Instructions to follow | According to the demo on deserialization errors, which logger should be enabled to see what happens under the covers?

Reading text |
Skip to content

Demo: Dealing with Deserialization Errors

This demo is a follow-up to Demo: Table isn't queryable where you can learn how to deal with deserialization errors.

In Solution: Create Source Table, the demo uses CREATE SOURCE TABLE with id STRING PRIMARY KEY.

The issue this demo is presenting is what happens when the table uses non-STRING type for the primary key and the keys simply do not match type-wise.

Note

It turns out that kcat and kafka-console-producer tools can send out records with keys as STRINGs only (!)

Logging

Enable io.confluent.ksql.errors.LogMetricAndContinueExceptionHandler logger to see what happens under the covers.

(Re)Create Source Table

DROP TABLE my_source_table IF EXISTS;
CREATE SOURCE TABLE my_source_table (
    id INTEGER PRIMARY KEY,
    name STRING)
WITH (
    KAFKA_TOPIC='my_topic',
    VALUE_FORMAT='json');

Depending on what records are available in my_topic, you may already see the following exceptions:

ERROR {"type":0,"deserializationError":{"target":"key","errorMessage":"Error deserializing KAFKA message from topic: my_topic","recordB64":null,"cause":["Size of data received by IntegerDeserializer is not 4"],"topic":"my_topic"},"recordProcessingError":null,"productionError":null,"serializationError":null,"kafkaStreamsThreadError":null} (processing.CST_MY_SOURCE_TABLE_9.KsqlTopic.Source.deserializer:44)
DEBUG Exception caught during Deserialization, taskId: 0_0, topic: my_topic, partition: 0, offset: 1 (io.confluent.ksql.errors.LogMetricAndContinueExceptionHandler:40)

Data extracts |
Ba₂BeO₃ in Pnma, native oxygen interstitial (Oᵢ) by ML-r²SCAN with HSE06 band edges (remark: further charges may be stable) -> transition level above valence band (+1/0) 0.49 eV
BaZrO₃ (barium zirconium oxide) in R-3c, niobium on the zirconium site (Nb_Zr) by ML-HSE06 (remark: further charges may be stable) -> transition level above valence band (+1/0) 3.83 eV
Cd₂ZnSe₂S in Cmc2₁, thulium on the zinc site (Tm_Zn) by ML-HSE06 (remark: further charges may be stable; 4f levels left out) -> transition level above valence band (+1/0) 2.02 eV
Ag₂MgSnS₄ in I-4, sulfur-site vacancy (V_S) by ML-r²SCAN with HSE06 band edges (remark: further charges may be stable) -> transition level above valence band (+1/0) 0.50 eV
Ag₂GaAlSe₄ in I-4, cadmium on the silver site (Cd_Ag) by ML-HSE06 (remark: further charges may be stable) -> transition level above valence band (+1/0) 1.89 eV
Ba₂Ti₄O₉F₂ in C2/m, cobalt on the titanium site (Co_Ti) by ML-HSE06 (remark: further charges may be stable) -> transition level above valence band (+1/0) 0.48 eV
LiB₁₃C₂ in Imma, nitrogen on the carbon site (N_C) by ML-r²SCAN with HSE06 band edges (remark: further charges may be stable) -> transition level above valence band (+1/0) 1.53 eV
ZrGe2S2O in Pmc21, V on Ge's site by ML-r²SCAN+rVV10 with HSE06 band edges (remark: further charges may be stable) -> transition level above valence band (+1/0) 0.24 eV
LiIn₅Se₈ in P-42m, arsenic on the selenium site (As_Se) by ML-HSE06 (remark: further charges may be stable) -> transition level above valence band (+1/0) 0.50 eV
K4WO5 in P-1, W vacancy by ML-HSE06 (remark: further charges may be stable) -> transition level above valence band (+1/0) 1.49 eV
CsSnBr₃ (caesium tin bromide) in Pnma, zinc on the tin site (Zn_Sn) by ML-r²SCAN with HSE06 band edges (remark: further charges may be stable) -> transition level above valence band (+1/0) 0.10 eV
La₄Al₂O₉ in P2₁/c, cobalt on the aluminum site (Co_Al) by ML-HSE06 (remark: further charges may be stable) -> transition level above valence band (+1/0) 1.24 eV
ZnSiO₃ (zinc metasilicate) in C2/c, chlorine on the oxygen site (Cl_O) by ML-r²SCAN with HSE06 band edges (remark: further charges may be stable) -> transition level above valence band (+1/0) 4.93 eV
K2NaScBi2 in Ibam, S on Bi's site by ML-r²SCAN with HSE06 band edges (remark: further charges may be stable) -> transition level above valence band (+1/0) 1.17 eV
AgScO2 in R-3m, Yb on Ag's site by ML-HSE06 (remark: further charges may be stable) -> transition level above valence band (+1/0) 2.91 eV
Li(NH₃)BH₄ (monoammine lithium borohydride) in Pnma, antimony on the nitrogen site (Sb_N) by ML-r²SCAN+rVV10 with HSE06 band edges (remark: further charges may be stable) -> transition level above valence band (+1/0) 2.53 eV
BAs (boron monoarsenide) in F-43m, sulfur on the arsenic site (S_As) by ML-DD-RSH-CAM (remark: further charges may be stable) -> transition level above valence band (+1/0) 1.64 eV
Ge₃N₄ (trigermanium tetranitride) in Fd-3m, gallium on the germanium site (Ga_Ge) by ML-HSE06 (remark: further charges may be stable) -> transition level above valence band (+1/0) 0.21 eV
CaAgP in P6₃/mmc, native calcium interstitial (Caᵢ) by ML-r²SCAN with HSE06 band edges (remark: further charges may be stable) -> transition level above valence band (+1/0) 0.60 eV
Li₂CdGeS₄ in I-4, germanium on the cadmium site (Ge_Cd) by ML-HSE06 (remark: further charges may be stable) -> transition level above valence band (+1/0) 1.66 eV
SrMgSi₂O₆ in C2/c, niobium on the silicon site (Nb_Si) by ML-r²SCAN with HSE06 band edges (remark: further charges may be stable) -> transition level above valence band (+1/0) 4.21 eV
Zn₅In₂S₈ in I-4m2, native indium interstitial (Inᵢ) by ML-r²SCAN with HSE06 band edges (remark: further charges may be stable) -> transition level above valence band (+1/0) 2.64 eV
MgSe (magnesium selenide) in Fm-3m, aluminum on the magnesium site (Al_Mg) by ML-r²SCAN with HSE06 band edges (remark: further charges may be stable) -> transition level above valence band (+1/0) 2.51 eV
BaS₄O₈(PO₄)₂ in I-42m, sulfur-site vacancy (V_S) by ML-HSE06 (remark: further charges may be stable) -> transition level above valence band (+1/0) 1.60 eV
AlF3 in Cmcm, interstitial Li by ML-HSE06 (remark: further charges may be stable) -> transition level above valence band (+1/0) 8.77 eV
YScO₂Se in P2₁/m, zirconium on the scandium site (Zr_Sc) by ML-r²SCAN with HSE06 band edges (remark: further charges may be stable) -> transition level above valence band (+1/0) 2.93 eV
Hg₂GeO₄ in Fddd, hydrogen in an interstitial position (Hᵢ) by ML-r²SCAN+rVV10 with HSE06 band edges (remark: further charges may be stable) -> transition level above valence band (+1/0) 2.29 eV
Sr2InTaO6 in C2/m, Li on Sr's site by ML-r²SCAN with HSE06 band edges (remark: further charges may be stable) -> transition level above valence band (+1/0) 0.77 eV
CaZn₃O₄ in Cm, magnesium on the calcium site (Mg_Ca) by ML-HSE06 (remark: further charges may be stable) -> transition level above valence band (+1/0) 0.45 eV
ZrTiO4 in P2/c, interstitial H by ML-DD-RSH-CAM (remark: further charges may be stable) -> transition level above valence band (+1/0) 4.37 eV
Ag₃VSe₃S in R3m, bromine on the selenium site (Br_Se) by ML-r²SCAN+rVV10 with HSE06 band edges (remark: further charges may be stable) -> transition level above valence band (+1/0) 0.34 eV
As₂O₃ (arsenious oxide) in P-1, arsenic on the oxygen site (As_O) by ML-r²SCAN+rVV10 with HSE06 band edges (remark: further charges may be stable) -> transition level above valence band (+1/0) 1.60 eV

Reply to the task | io.confluent.ksql.errors.LogMetricAndContinueExceptionHandler